A Theoretical Development and Simulation-Based Comparison of Four Parameter Estimation Methods for the Spatio-Temporal Autologistic Model with Emphasis on Maximum Generalized and Block Generalized Pseudolikelihood

Jordan Earl Purdy, The University of Montana


A regular lattice of spatially dependent binary observations is often modeled using the autologistic model. It is well known that likelihood-based inference methods cannot be employed in the usual way to estimate the parameters of the autologistic model due to the intractability of the normalizing constant for the corresponding joint likelihood. Two popular and vastly contrasting approaches to parameter estimation for the autologistic model are maximum pseudolikelihood (PL) and Markov Chain Monte Carlo Maximum Likelihood (MCMCML). Two newer and less understood approaches are maximum generalized pseudolikelihood (GPL) and maximum block generalized pseudolikelihood (BGPL). Both of these newer methods represent varying degrees of compromise between maximum pseudolikelihood and MCMCML. The research performed in this dissertation focuses on these four estimation methods, with particular emphasis given to GPL and BGPL, and incorporates theoretical, simulation-based, and application-based components. The theoretical components of this dissertation are three-fold. First, when employing GPL or BGPL, the need to distinguish between types of neighbors within the neighborhood set of a lattice site is formally developed. Such a distinction ultimately affects the functional forms of the generalized pseudolikelihood and block generalized pseudolikelihood functions. Second, extensions of generalized and block generalized pseudolikelihood for use in the space-time domain are proposed. As GPL and BGPL were initially only developed for use in the spatial domain, these extensions are the first of their kind. Third, and finally, the basic asymptotic property of strong consistency is established for the estimates obtained via maximum generalized and maximum block generalized pseudolikelihood.

In addition to the aforementioned theoretical components, this dissertation also includes two simulation studies. In particular, a large scale purely spatial simulation study using the autologistic model was conducted comparing the performances of PL, MCMCML, GPL, and BGPL. This was the first such study to simultaneously compare GPL and BGPL, and it was also the first such study to simultaneously incorporate a covariate, spatial anisotropy, and higher-order neighborhood systems. The results of this study indicate that GPL tends to outperform BGPL, and that both of these newer methods tend to achieve their intended performance-based compromise between PL and MCMCML, particularly in situations where estimation is notoriously difficult. Additionally, a small-scale space-time simulation study using the spatio-temporal autologistic model was conducted comparing the performances of PL, MCMCML, and the proposed space-time extensions of GPL and BGPL. Such a space-time simulation study has never before been conducted.
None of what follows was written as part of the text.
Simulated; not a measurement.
{"material": "amorphous SiO₂/largely crystalline HfO₂ with an oxide layer of 75% Yb and 25% In", "family": "dipole layers between amorphous silica and largely crystalline hafnia", "design": {"dopant": "Yb", "codopant": "In", "share": 25}, "added_cations_1e14_per_cm2": {"In": 1.81, "Yb": 5.44}, "method": "Learned potentials made this structure. NEP89 quenched the two films, and PET-MAD relaxed them, and then, with every mass set to 25 u, melted the middle of the stack at 5000 K, held it at 3200 K for 4.5 ps, cooled it to 1400 K in 9 ps and then to 100 K, and relaxed it. r²SCAN in VASP at 420 eV (PAW, Γ point, dipole correction) then relaxed it for up to 12 steps, towards 0.12 eV/Å. Atoms tagged 0 stayed where the potentials put them, and those tagged 2 moved as one body. A threshold shift is the vacuum step of a blank, which is the same stack with a layer of HfO₂, less this stack's. The learned potential is poor for open 4f shells, so it melted Lu in place of Yb, and only the DFT relaxation tells the two apart. There Yb is trivalent, with its 4f electrons held in the core, so their levels are left out of the gap. Our DFT code has no PAW file of Eu, Gd or Yb with 4f in the core, so VASP calculated these cells. The undoped ones are our DFT code's.", "check_against_measurements": "This method missed its check: for six elements, differences between mean shifts were 0.32 V off, where 0.25 was allowed and predicting no change gives 0.44. That supports a large change's direction, and not its size. The other quantities are unchecked. No measured shift was compared for In. No measured shift was compared for Yb.", "limits": "There is no silicon channel, gate metal or fixed charge, and the layer was put at the interface by hand. The potentials have no explicit long-range electrostatics. PET-MAD's energies favour large dipoles more than r²SCAN's do, so it probably exaggerates differences between layers. The slab's free faces can set its gap. The melt's height is fixed by an assumed volume for each oxide, which the added thickness mostly repeats.", "note": "This is one small glass. Its step scatters from glass to glass by 0.6 to 1.2 V, depending on the layer, so only the mean of many is a prediction. A state's shares are of its weight inside VASP's PAW spheres, and another division would give other shares.", "zero_of_the_shifts": "The blank only adds HfO₂ to HfO₂, which should shift nothing, yet its vacuum step lies 0.26 ± 0.05 V from that of the stack with no layer, for an unknown cause. So the zero of these shifts is unsure by about that much, and those from the blank were mostly more negative than the measured ones. This layer's mean shift is negative from the blank and positive from the stack with no layer, so the calculation doesn't show which way it moves a threshold.", "threshold_shift_of_all_cells_V": {"mean": -0.165, "standard_error": 0.072, "cells": 125, "mean_from_the_stack_with_no_layer": 0.103}, "r2SCAN": {"vacuum_step_hafnia_less_silica_eV": -0.243, "slab_gap_eV": 3.115, "highest_filled_state_shares": {"Si": 0.0, "O": 0.94, "Hf": 0.06, "Yb": 0.0, "In": 0.0}, "lowest_empty_state_shares": {"Si": 0.0, "O": 0.27, "Hf": 0.36, "Yb": 0.03, "In": 0.35}, "threshold_shift_V": -1.69, "largest_force_left_eV_per_angstrom": 0.23, "dopants": {"In": {"effective_coordination_number": 5.24, "oxygen_bond_angstrom": 2.17, "share_of_its_oxygens_on_Si": 0.17, "share_of_its_oxygens_on_Hf": 0.83}, "Yb": {"effective_coordination_number": 5.36, "oxygen_bond_angstrom": 2.215, "share_of_its_oxygens_on_Si": 0.44, "share_of_its_oxygens_on_Hf": 0.6}}, "Si_O_Si_bridges": 43, "oxygens_on_one_Si": 10, "O_O_bonds": 0}, "structure_from_the_learned_potentials": {"cell_angstrom": [10.5, 10.5, 29.0], "elements": "Si O O O O Si Si O O O Si O Si O O Si Si O Si Si O O O O O O O Si O O Si O O O O O O O Si O Si Si O O Si O Si O O O O Si O O O O Si O O O Si O O Si O O Si O O Si Si Si O Hf Hf O O O O O O O O Hf O Hf O O O O O Hf O Hf O Hf O O O O O Hf Hf O O Hf Hf O O O O O Hf Hf O O O O Hf Hf O O O O Hf Hf O O O O Hf Hf O O Hf Hf O Hf Hf O O O Hf O O O Yb O Yb Yb O O Yb O O O O Yb Yb In O O In O", "tags": "00000101101101110010101010110010110000110110010101101101111000011010010022122212111111222121212112212111221211122211112212211211122222211221221111111111111111111111", "positions_angstrom": [[2.89, 8.423, 5.736], [7.888, 6.806, 6.084], [8.286, 2.009, 7.062], [9.665, 8.575, 5.588], [4.387, 8.602, 5.161], [9.621, 1.274, 13.015], [6.776, 9.222, 8.618], [4.067, 3.253, 9.782], [3.983, 3.94, 13.836], [8.072, 8.752, 7.754], [5.15, 0.755, 14.044], [10.222, 4.915, 10.399], [1.938, 3.24, 6.803], [7.13, 10.317, 9.815], [8.428, 7.131, 12.84], [9.275, 6.09, 9.793], [1.843, 8.073, 8.277], [3.144, 2.26, 6.323], [0.702, 8.504, 10.772], [1.388, 6.0, 6.278], [6.131, 2.037, 10.47], [4.971, 0.527, 5.571], [1.989, 6.036, 11.439], [1.742, 9.541, 5.379], [7.826, 6.141, 10.502], [8.966, 5.626, 8.272], [10.077, 7.452, 10.226], [7.197, 6.68, 11.885], [0.643, 9.047, 7.736], [0.4, 2.81, 6.499], [0.25, 1.003, 10.128], [2.182, 4.626, 6.04], [3.958, 7.585, 11.151], [8.804, 2.441, 13.776], [7.006, 9.18, 5.326], [5.868, 2.868, 6.015], [1.496, 6.551, 7.809], [10.315, 5.756, 5.98], [2.751, 7.258, 12.184], [6.005, 8.024, 9.452], [8.16, 8.385, 6.159], [6.112, 0.521, 10.982], [6.126, 0.669, 12.627], [10.125, 0.452, 6.108], [8.85, 5.644, 6.649], [1.869, 1.41, 10.046], [0.329, 9.528, 6.198], [2.002, 8.329, 9.81], [4.987, 1.571, 8.074], [9.916, 1.684, 11.361], [0.408, 4.572, 12.968], [9.874, 1.693, 7.08], [0.103, 9.949, 10.524], [4.823, 10.023, 10.796], [2.157, 7.042, 5.301], [3.541, 1.187, 13.992], [5.227, 8.445, 10.806], [1.889, 3.584, 11.154], [5.358, 9.751, 14.619], [5.635, 9.435, 7.491], [4.702, 1.822, 6.482], [6.578, 3.609, 8.377], [3.113, 8.473, 7.353], [0.907, 4.867, 11.469], [0.695, 1.318, 13.593], [1.97, 3.516, 8.388], [2.489, 2.896, 9.782], [10.328, 1.296, 8.565], [8.047, 4.34, 6.185], [5.466, 2.688, 9.163], [7.188, 3.207, 6.907], [5.518, 9.542, 5.877], [3.615, 2.043, 22.012], [0.115, 0.573, 23.405], [9.134, 4.003, 18.326], [7.111, 2.043, 22.016], [5.36, 4.53, 23.782], [5.366, 6.971, 23.832], [3.859, 8.287, 17.76], [5.367, 9.78, 23.778], [8.875, 10.337, 13.25], [2.238, 5.908, 19.491], [8.951, 8.164, 20.212], [3.692, 7.672, 19.533], [0.255, 1.123, 18.648], [10.307, 8.253, 16.293], [0.112, 4.571, 21.824], [0.109, 7.294, 22.019], [0.12, 9.822, 21.82], [3.49, 6.968, 13.574], [1.868, 9.777, 23.776], [7.128, 6.215, 16.334], [3.612, 4.571, 21.826], [3.64, 4.403, 19.7], [0.113, 2.045, 22.018], [0.361, 6.861, 19.757], [8.787, 2.85, 20.12], [3.613, 7.292, 22.022], [8.861, 4.53, 23.78], [8.434, 2.291, 17.169], [7.117, 7.29, 22.013], [1.732, 2.378, 18.293], [5.068, 5.563, 14.086], [3.331, 3.781, 17.826], [1.867, 1.719, 23.828], [3.616, 0.573, 23.403], [1.608, 5.346, 16.48], [8.859, 6.975, 23.839], [3.35, 6.014, 16.004], [0.595, 3.971, 17.812], [8.685, 4.94, 16.614], [3.619, 9.817, 21.821], [7.113, 5.824, 23.409], [8.861, 3.16, 22.307], [9.179, 5.606, 19.557], [7.01, 7.094, 18.196], [4.917, 5.964, 19.721], [0.495, 7.069, 17.773], [7.112, 0.575, 23.407], [8.863, 8.41, 22.304], [7.368, 0.404, 18.905], [1.861, 4.527, 23.78], [8.867, 9.783, 23.772], [5.219, 3.02, 20.214], [9.228, 0.526, 17.67], [1.862, 8.408, 22.304], [5.842, 7.219, 15.113], [7.025, 3.999, 18.637], [2.676, 1.394, 16.805], [5.361, 1.723, 23.834], [5.362, 3.162, 22.307], [5.366, 8.408, 22.305], [1.857, 6.969, 23.834], [7.114, 9.82, 21.824], [0.108, 5.823, 23.41], [7.386, 8.844, 19.261], [2.148, 3.029, 20.123], [1.864, 3.161, 22.304], [3.61, 5.822, 23.412], [1.795, 8.281, 20.175], [8.861, 1.723, 23.834], [7.114, 4.568, 21.825], [6.987, 2.254, 19.674], [10.212, 10.378, 16.052], [5.804, 1.88, 15.046], [6.444, 8.214, 11.925], [3.809, 8.092, 15.695], [1.853, 3.685, 15.394], [7.429, 8.93, 13.915], [2.082, 3.008, 13.414], [5.989, 5.73, 12.32], [0.41, 6.412, 15.262], [7.567, 3.138, 15.306], [5.744, 4.604, 15.943], [1.734, 8.793, 15.58], [8.86, 9.047, 17.752], [1.465, 8.329, 12.222], [4.055, 3.1, 15.902], [1.678, 0.342, 15.252], [6.996, 5.728, 19.914], [7.516, 5.099, 14.389], [5.507, 8.509, 20.135], [9.427, 5.703, 14.053], [8.502, 7.684, 15.459]]}, "structure_after_r2SCAN": {"cell_angstrom": [10.5, 10.5, 29.0], "elements": "Si O O O O Si Si O O O Si O Si O O Si Si O Si Si O O O O O O O Si O O Si O O O O O O O Si O Si Si O O Si O Si O O O O Si O O O O Si O O O Si O O Si O O Si O O Si Si Si O Hf Hf O O O O O O O O Hf O Hf O O O O O Hf O Hf O Hf O O O O O Hf Hf O O Hf Hf O O O O O Hf Hf O O O O Hf Hf O O O O Hf Hf O O O O Hf Hf O O Hf Hf O Hf Hf O O O Hf O O O Yb O Yb Yb O O Yb O O O O Yb Yb In O O In O", "tags": "00000101101101110010101010110010110000110110010101101101111000011010010022122212111111222121212112212111221211122211112212211211122222211221221111111111111111111111", "positions_angstrom": [[2.89, 8.423, 5.736], [7.888, 6.806, 6.084], [8.286, 2.009, 7.062], [9.665, 8.575, 5.588], [4.387, 8.602, 5.161], [9.873, 1.047, 12.972], [6.776, 9.222, 8.618], [4.102, 3.252, 9.753], [4.253, 3.695, 13.742], [8.072, 8.752, 7.754], [5.443, 0.522, 13.994], [10.322, 4.858, 10.379], [1.938, 3.24, 6.803], [7.191, 10.318, 9.776], [8.574, 6.913, 12.811], [9.352, 6.033, 9.796], [1.843, 8.073, 8.277], [3.144, 2.26, 6.323], [0.8, 8.423, 10.81], [1.388, 6.0, 6.278], [6.138, 1.991, 10.47], [4.971, 0.527, 5.571], [2.087, 5.928, 11.472], [1.742, 9.541, 5.379], [7.894, 6.035, 10.471], [8.966, 5.626, 8.272], [10.151, 7.39, 10.263], [7.3, 6.509, 11.885], [0.643, 9.047, 7.736], [0.4, 2.81, 6.499], [0.337, 0.926, 10.085], [2.182, 4.626, 6.04], [4.052, 7.502, 11.132], [9.088, 2.153, 13.839], [7.006, 9.18, 5.326], [5.868, 2.868, 6.015], [1.496, 6.551, 7.809], [10.315, 5.756, 5.98], [2.89, 7.136, 12.202], [6.069, 8.007, 9.456], [8.16, 8.385, 6.159], [6.22, 0.473, 10.977], [6.384, 0.588, 12.595], [10.125, 0.452, 6.108], [8.85, 5.644, 6.649], [1.956, 1.334, 9.937], [0.329, 9.528, 6.198], [2.068, 8.254, 9.807], [4.987, 1.571, 8.074], [10.038, 1.586, 11.344], [0.546, 4.375, 12.952], [9.874, 1.693, 7.08], [0.235, 9.876, 10.499], [4.946, 9.942, 10.883], [2.157, 7.042, 5.301], [3.841, 0.958, 13.932], [5.342, 8.357, 10.856], [1.962, 3.482, 11.116], [5.665, 9.499, 14.52], [5.635, 9.435, 7.491], [4.702, 1.822, 6.482], [6.578, 3.609, 8.377], [3.113, 8.473, 7.353], [0.998, 4.76, 11.464], [0.982, 1.098, 13.449], [1.97, 3.516, 8.388], [2.542, 2.841, 9.731], [10.328, 1.296, 8.565], [8.047, 4.34, 6.185], [5.496, 2.671, 9.171], [7.188, 3.207, 6.907], [5.518, 9.542, 5.877], [4.214, 1.59, 21.834], [0.714, 0.12, 23.227], [9.615, 3.729, 18.171], [7.71, 1.59, 21.838], [5.959, 4.077, 23.604], [5.965, 6.518, 23.654], [4.388, 7.904, 17.665], [5.966, 9.327, 23.6], [9.146, 10.093, 13.153], [2.793, 5.498, 19.341], [9.52, 7.746, 20.071], [4.254, 7.252, 19.428], [0.668, 0.853, 18.36], [10.725, 7.941, 16.223], [0.711, 4.118, 21.646], [0.708, 6.841, 21.841], [0.719, 9.369, 21.642], [3.704, 6.835, 13.547], [2.467, 9.324, 23.598], [7.439, 5.892, 16.291], [4.211, 4.118, 21.648], [4.218, 3.988, 19.552], [0.712, 1.592, 21.84], [0.953, 6.442, 19.635], [9.307, 2.524, 19.91], [4.212, 6.839, 21.844], [9.46, 4.077, 23.602], [8.653, 1.971, 17.212], [7.716, 6.837, 21.835], [2.192, 2.075, 18.16], [5.281, 5.319, 14.115], [3.787, 3.415, 17.691], [2.466, 1.266, 23.65], [4.215, 0.12, 23.225], [1.994, 5.112, 16.376], [9.458, 6.522, 23.661], [3.735, 5.743, 15.823], [1.064, 3.69, 17.703], [9.074, 4.612, 16.416], [4.218, 9.364, 21.643], [7.712, 5.371, 23.231], [9.46, 2.707, 22.129], [9.748, 5.25, 19.411], [7.559, 6.805, 18.091], [5.457, 5.551, 19.554], [1.007, 6.715, 17.641], [7.711, 0.122, 23.229], [9.462, 7.957, 22.126], [7.88, 0.012, 18.785], [2.46, 4.074, 23.602], [9.466, 9.33, 23.594], [5.794, 2.618, 20.017], [9.625, 0.195, 17.481], [2.462, 7.955, 22.126], [6.198, 6.967, 15.092], [7.531, 3.822, 18.487], [3.048, 1.082, 16.635], [5.96, 1.27, 23.656], [5.961, 2.709, 22.129], [5.965, 7.955, 22.127], [2.456, 6.516, 23.656], [7.713, 9.367, 21.646], [0.707, 5.37, 23.232], [7.947, 8.515, 19.215], [2.712, 2.613, 19.973], [2.463, 2.708, 22.126], [4.209, 5.369, 23.234], [2.37, 7.859, 20.026], [9.46, 1.27, 23.656], [7.713, 4.115, 21.647], [7.538, 1.962, 19.333], [10.487, 10.063, 15.812], [6.111, 1.584, 15.051], [6.579, 8.057, 11.936], [4.196, 7.89, 15.626], [2.161, 3.425, 15.305], [7.756, 8.658, 13.898], [2.311, 2.851, 13.323], [6.098, 5.565, 12.312], [0.789, 6.163, 15.158], [7.84, 2.9, 15.291], [6.036, 4.326, 15.914], [2.123, 8.573, 15.562], [9.445, 8.719, 17.701], [1.602, 8.228, 12.242], [4.354, 2.762, 15.757], [1.973, 0.086, 15.105], [7.558, 5.455, 19.839], [7.722, 4.822, 14.303], [6.085, 8.057, 20.01], [9.638, 5.505, 14.093], [8.877, 7.366, 15.4]]}, "run_times": ["melt and quench of 2 cells with the learned potential PET-MAD, 64 runs (164 atoms): 4,088 to 6,541 s each on 4 vCPUs (AMD EPYC).", "r²SCAN relaxation in VASP, 127 runs (164 atoms): 902 to 9,894 s each on 16 vCPUs (AMD EPYC, Intel Xeon).", "HSE06 single point in VASP, 4 runs (164 atoms): 1,234 to 2,274 s each on 16 vCPUs (AMD EPYC).", "r²SCAN relaxation in VASP, with no result as it passed its time limit: 24,004 s on 16 vCPUs (AMD EPYC)."]}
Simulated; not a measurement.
{"film": "amorphous In–Ga–Zn oxide (In:Ga:Zn = 1:4:1)", "defect": "an oxygen vacancy", "method": "Plane-wave PAW DFT in VASP 6.6.1, with the potentials In_d, Ga_d_GW, Zn, O and H, at 450 eV, in a periodic amorphous cell of about 72 metal atoms, made self-consistent at the one k-point (¼, ¼, ¼). Each run begins with a rough one in PBEsol, which in a charged cell gives a BRMIX warning, as it starts from neutral atoms. Every run is a single point at a structure that r²SCAN relaxed in our DFT code, in a cell that a learned potential had quenched. A defect's structure is a minimum from a search about one site. It needn't be the lowest there, nor its charge the stable one. The cell has one defect for about 100 O, and a uniform background cancels any charge. Its O are matched to the perfect film's by the least movement, which also names any vacant site, and a distance from the defect is from the nearest of that site and its H. r²SCAN and LAK are meta-GGAs, and HSE06 is a screened hybrid. A hyperfine coupling, as ESR or ENDOR sees it, is between the cell's one unpaired electron and a nucleus, with the atoms at rest, scalar relativity and no spin–orbit coupling. It has an isotropic (Fermi contact) part and a dipolar one, and its principal values include both. The core's polarisation is included for O, and left out for the metals. The nuclear g-factors are 5.586 for ¹H, −0.758 for ¹⁷O, 1.231 for ¹¹⁵In, 1.344 for ⁶⁹Ga and 0.350 for ⁶⁷Zn, from PySCF's table. An atom's spin is that within its own sphere, so the atoms' spins add up to less than one, and H's small sphere holds only about 37% of a neutral H atom's. The spread is the share of the atoms over which the spin lies, by the participation ratio of their spins' sizes. The pattern's standard deviation is that in field of all the ESR lines together, resolved splittings included, from the couplings of all the cell's In, Ga and H, taken as those isotopes, over all directions, at a g of 2 and in a much greater field. It isn't one line's width, and where one nucleus gives most of it, ESR would see separate lines. In, Ga and Zn count as bonded to O within 2.65, 2.35 and 2.5 Å, and to H within 2.45, 2.2 and 2.25, and H to O within 1.3.", "film's_making": "The film is modelled by 8 cubic, periodic and stoichiometric cells of 174 atoms, with no surface and no hydrogen of their own. A learned potential cooled each from a melt, at 10 K/ps from 1,900 to 700 K, at no pressure. r²SCAN relaxed the cells to zero pressure, though a cube keeps a shear stress of about 1 GPa, and aged them: it put a vacancy (neutral, and +2) or a proton at each O, or a hydride beside each metal atom, relaxed, undid that and relaxed again, and kept any form that was over 0.04 eV lower with no O–O or metal–metal bond. A wider search can still find lower ones. A sputtered or ALD film isn't made so, and its structure may differ.", "known_errors": "Such a form is almost never the stable one, and many sites have none. Of our first 600, 99% lay over the mean of the two neighbouring charges in HSE06, and a neutral H atom by 1.7 to 3.0 eV. In eight small radicals in r²SCAN, each element's largest principal values were on average within 3% of those of PySCF with all electrons. In another, whose spin lies in a p orbital of O, r²SCAN's isotropic part there was 50% too large, and HSE06's 4%. At a Zn with spin in its d shell, the core's term that is left out can exceed the isotropic coupling. In six defects' cells in r²SCAN, four k-points moved the largest isotropic coupling by at most 3%, though in three the gap closed, so a larger cell, which wasn't tried, might not hold the electron so. LAK's and HSE06's values are at r²SCAN's structure, and would differ at their own. No second code has repeated a film.", "lab_check": "Against the largest principal values at ten nuclei, of interstitial Zn in ZnSe, H in CaF₂, muonium in MgO and the radicals ZnH, GaO and InO, HSE06's median miss was 5%, with eight within 30%, which passes our bars of 15% and three quarters. r²SCAN's was 5%, and LAK's 6%. But the only Ga and In among them, in GaO and InO, were 46 and 68% too small in HSE06, 30 and 44% in r²SCAN, and 10 and 12% in LAK. We found no measured coupling of a vacancy, or in a film.", "series": "Hyperfine couplings: oxygen vacancies in amorphous In–Ga–Zn oxide (In:Ga:Zn = 1:4:1)", "cell": {"name": "cell 1, site 158", "atoms_with_no_defect": "In12 Ga48 Zn12 O102", "side_Å": 12.91, "film's_density_g/cm³": 5.53}, "charge": "+1", "metals_about_the_vacant_site_in_the_perfect_film": "InGa2", "atoms_within_4_Å_of_the_defect_or_described_below,_by_their_numbers_in_this_cell,_xyz_in_Å": "the vacant site: 0.00 0.00 0.00; Ga 25: 1.61 0.30 -0.49; Ga 55: -1.98 -0.38 -0.95; O 115: -1.94 -0.94 0.97; In 1: -0.60 -0.10 2.40; O 82: -0.49 2.77 0.29; O 146: 2.81 -0.39 0.73; O 141: 1.77 0.32 -2.33; O 145: 0.98 1.23 2.50; O 85: 2.30 2.00 -0.03; Ga 45: 1.09 2.62 1.27; O 132: -3.02 1.04 -0.28; O 83: 0.68 -1.71 2.66; O 113: -1.93 0.54 -2.59; O 172: 0.76 -2.70 -1.72; O 110: -2.14 -2.14 -1.41; Ga 53: -2.23 2.41 0.74; O 134: -2.14 1.41 2.35; Ga 51: 2.37 -1.70 1.92; Ga 16: 1.71 -1.53 -2.85; O 159: -0.10 -1.35 -3.68; Ga 36: -3.69 0.02 1.39; Zn 68: 4.00 1.01 1.20; Ga 26: 1.79 1.52 -3.74", "electrons": "one more than O²⁻, OH⁻, H⁻ and H₂ need", "energy_over_the_mean_of_the_two_neighbouring_charges'_forms_in_HSE06_in_dft,_which_is_positive_if_this_form_is_never_the_stable_one_eV": 1.0, "spin's_spread": {"r²SCAN": 0.027, "LAK": 0.028, "HSE06": 0.025}, "atom_with_the_most_spin_in_its_sphere": {"r²SCAN": "Ga 25", "LAK": "Ga 25", "HSE06": "Ga 25"}, "nuclei,_which_are_any_H_and_the_atoms_with_the_most_spin_or_contact_density": [{"nucleus": "⁶⁹Ga of atom 25", "neighbours": "O at 1.85, 1.85 and 1.89 Å; nearest metal Ga at 2.96 Å", "from_the_defect_Å": 1.71, "in_the_perfect_film": "O at 1.83, 1.84, 1.85 and 1.87 Å; nearest metal Ga at 3.00 Å", "moved_from_there_Å": 0.14, "spin_in_s,_p_and_d": {"r²SCAN": "0.132 0.118 0.008", "LAK": "0.133 0.115 0.007", "HSE06": "0.134 0.119 0.011"}, "isotropic_coupling_MHz": {"r²SCAN": 2572, "LAK": 2615, "HSE06": 2588}, "principal_values_MHz": {"r²SCAN": [2496, 2500, 2719], "LAK": [2537, 2539, 2768], "HSE06": [2511, 2515, 2739]}}, {"nucleus": "¹⁷O of atom 146", "neighbours_(and_how_many_O_each_metal_has)": "Ga at 1.82 Å (4 O), Ga at 1.85 Å (3 O), Zn at 1.89 Å (4 O)", "from_the_defect_Å": 2.93, "in_the_perfect_film": "Ga at 1.82 Å (4 O), Ga at 1.84 Å (4 O), Zn at 1.94 Å (4 O)", "moved_from_there_Å": 0.21, "spin_in_s,_p_and_d": {"r²SCAN": "0.006 0.061 0.000", "LAK": "0.006 0.063 0.000", "HSE06": "0.006 0.059 0.000"}, "isotropic_coupling_MHz": {"r²SCAN": -49.4, "LAK": -50.6, "HSE06": -48.5}, "principal_values_MHz": {"r²SCAN": [-36.5, -37.1, -74.5], "LAK": [-38.3, -38.7, -74.8], "HSE06": [-35.8, -36.5, -73.1]}}, {"nucleus": "¹⁷O of atom 141", "neighbours_(and_how_many_O_each_metal_has)": "Ga at 1.85 Å (3 O), Ga at 1.85 Å (4 O), Ga at 1.92 Å (5 O)", "from_the_defect_Å": 2.95, "in_the_perfect_film": "Ga at 1.85 Å (4 O), Ga at 1.85 Å (4 O), Ga at 1.92 Å (5 O)", "moved_from_there_Å": 0.05, "spin_in_s,_p_and_d": {"r²SCAN": "0.008 0.056 0.000", "LAK": "0.008 0.061 0.000", "HSE06": "0.008 0.054 0.000"}, "isotropic_coupling_MHz": {"r²SCAN": -70.3, "LAK": -71.3, "HSE06": -70.3}, "principal_values_MHz": {"r²SCAN": [-58.5, -58.9, -93.5], "LAK": [-59.5, -59.7, -94.5], "HSE06": [-58.8, -59.2, -92.8]}}, {"nucleus": "⁶⁹Ga of atom 55", "neighbours": "O at 1.83, 1.88, 1.89 and 2.00 Å; nearest metal Ga at 2.93 Å", "from_the_defect_Å": 2.23, "in_the_perfect_film": "O at 1.87, 1.87, 1.95, 1.95 and 2.15 Å; nearest metal Ga at 3.06 Å", "moved_from_there_Å": 0.37, "spin_in_s,_p_and_d": {"r²SCAN": "0.005 0.010 0.004", "LAK": "0.003 0.008 0.004", "HSE06": "0.005 0.011 0.004"}, "isotropic_coupling_MHz": {"r²SCAN": 96, "LAK": 73, "HSE06": 83}, "principal_values_MHz": {"r²SCAN": [87, 88, 114], "LAK": [64, 65, 91], "HSE06": [74, 75, 101]}}, {"nucleus": "⁶⁹Ga of atom 26", "neighbours": "O at 1.83, 1.85, 1.85 and 1.86 Å; nearest metal Ga at 3.12 Å", "from_the_defect_Å": 4.41, "in_the_perfect_film": "O at 1.82, 1.85, 1.85 and 1.86 Å; nearest metal Ga at 3.12 Å", "moved_from_there_Å": 0.04, "spin_in_s,_p_and_d": {"r²SCAN": "0.003 0.004 0.001", "LAK": "0.003 0.004 0.001", "HSE06": "0.003 0.004 0.001"}, "isotropic_coupling_MHz": {"r²SCAN": 57.0, "LAK": 48.9, "HSE06": 53.5}, "principal_values_MHz": {"r²SCAN": [53.7, 54.1, 63.0], "LAK": [45.6, 46.0, 55.1], "HSE06": [50.3, 50.7, 59.5]}}, {"nucleus": "⁶⁷Zn of atom 68", "neighbours": "O at 1.89, 1.89, 2.15 and 2.32 Å; nearest metal Ga at 2.79 Å", "from_the_defect_Å": 4.29, "in_the_perfect_film": "O at 1.92, 1.94, 2.09 and 2.46 Å; nearest metal Ga at 3.03 Å", "moved_from_there_Å": 0.82, "spin_in_s,_p_and_d": {"r²SCAN": "0.003 0.001 0.001", "LAK": "0.003 0.001 0.001", "HSE06": "0.003 0.001 0.001"}, "isotropic_coupling_MHz": {"r²SCAN": 15.8, "LAK": 14.3, "HSE06": 14.7}, "principal_values_MHz": {"r²SCAN": [15.1, 15.8, 16.5], "LAK": [13.6, 14.2, 15.0], "HSE06": [14.1, 14.6, 15.3]}}], "ESR_pattern's_standard_deviation_mT": {"whole": {"r²SCAN": 103.0, "LAK": 104.7, "HSE06": 103.6}, "without_the_nucleus_that_adds_most": {"r²SCAN": 6.5, "LAK": 5.1, "HSE06": 5.8}}, "run_times": ["r²SCAN single point with spin, and hyperfine couplings, in VASP (173 atoms): 1,995 s on 16 vCPUs (AMD EPYC).", "LAK single point with spin, and hyperfine couplings, in VASP (173 atoms): 2,524 s on 16 vCPUs (AMD EPYC).", "HSE06 single point with spin, and hyperfine couplings, in VASP (173 atoms): 3,988 s on 32 vCPUs (Intel Xeon)."]}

The results of this study suggest that the proposed extensions of GPL and BGPL are indeed appropriate, and that the relative performances of the four estimation methods in the space-time domain are largely analogous to those from the purely spatial domain.

The final component of this dissertation is application-based. More specifically, fire occurrence data from Oregon and Washington state are modeled, while accounting for the Departure from Average fire potential metric as a covariate, using the spatio-temporal autologistic model. All four estimation methods (PL, MCMCML, GPL, and BGPL) are employed to estimate the parameters of several proposed spatio-temporal autologistic models, and a Monte Carlo-based sum of absolute error (SAE) statistic is used as a model selection criterion.